Solved

Reoccurring Network Connectivity problem

Posted on 2008-06-16
15
252 Views
Last Modified: 2010-04-10
For several months we have a reoccurring problem with network connectivity on some workstations.  They will loose network connectivity beyond their subnet.  Regardless of various troubleshoot steps it has always been found that changing to a different IP address resolves the problem.  Network connectivity beyond their subnet is restored.

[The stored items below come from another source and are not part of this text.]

Calculated properties

triclinic CuTiPS$_{5}$ [P$\bar{1}$] by r2SCAN+rVV10 -> P–S nearest-neighbor distance 1.96 angstrom, Cu–S nearest-neighbor distance 2.24 angstrom, Ti–S nearest-neighbor distance 2.34 angstrom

DFT results

| Crystal | System | Theory | Remark | Energy relative to the polar Pca21 phase [meV per formula unit] |
|---|---|---|---|---|
| monoclinic (P21/c) ZrO2 with Ga on 3.12% and Sc on 3.12% of cation sites and compensating vacancies on 1.56% of O sites | fully relaxed Zr30GaScO63 supercell, one special quasi-random structure | LDA | not checked against measurements | -35.6 |
| tetragonal (P42/nmc) Hf0.5Zr0.5O2 with Fe on 18.8% of the cation sites and compensating vacancies on 4.69% of the O sites | stress-free, one quasi-random Hf13Zr13Fe6O61 cell | LDA | the same calculation in r2SCAN+rVV10 missed its lab check; the tetragonal cell is distorted, and is tetragonal only on average | -27.0 |
| monoclinic (P21/c) ZrO2 with Si on 6.25% of the cation sites and uncompensated vacancies on 1.56% of the O sites | stress-free, one quasi-random Zr30Si2O63 cell | LDA | not checked against measurements | -33.4 |
| monoclinic (P21/c) Hf0.5Zr0.5O2 with Ga on 12.5% of the cation sites and Ta on 12.5% of the cation sites | stress-free, one quasi-random Hf12Zr12Ga4Ta4O64 cell | PBEsol | not checked against measurements | -55.6 |
| HfO2:V,N (antipolar Pbca, V = 6.25% of cations, N = 3.12% of anions) | fully relaxed Hf30V2O62N2 supercell, one special quasi-random structure | HSE06 on r2SCAN+rVV10 geometries | not checked against measurements | -0.2 |
| antipolar orthorhombic (Pbca) HfO2 with Y on 12.5% of the cation sites and F on 6.25% of the anion sites | stress-free, one quasi-random Hf28Y4O60F4 cell | PBEsol | not checked against measurements | -12.9 |
| tetragonal (P42/nmc) Hf0.5Zr0.5O2 with La on 3.12% of the cation sites, Y on 3.12% of the cation sites and compensating vacancies on 1.56% of the O sites | stress-free, one quasi-random Hf15Zr15LaYO63 cell | r2SCAN+rVV10 | this method missed its lab check; the tetragonal cell is distorted, and is tetragonal only on average | 20.6 |
| P42/nmc tetragonal HfO2 containing 37.5% cerium on the metal sites | fully relaxed Hf20Ce12O64 supercell, one special quasi-random structure | r2SCAN+rVV10 | this method missed its lab check; the polar phase is strongly distorted; the tetragonal cell is distorted, and is tetragonal only on average | -13.2 |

This has been occurring on the same subnet.  The IP address is obtained automatically without trouble through DHCP.  The DHCP request is forwarded by the ip helper-address command on the Cisco Catalyst switches.  But the workstations are unable to contact services beyond their subnet.  For example ping the gateway is successful.  Printing to a network printer on the same subnet is successful.  But the domain controllers and DNS which are on another subnet are unreachable.  The problem is resolved by nothing more than forcing the workstation to use a different IP address.  Such as configuring a static IP address outside of the DHCP range.  If the workstation has a static address, configuring back to DHCP returns the original IP.  Since the problem began it has rotated on some of the same workstations.  Toggling between static IP and DHCP IP has been the temporary resolution until they loose network connectivity again.  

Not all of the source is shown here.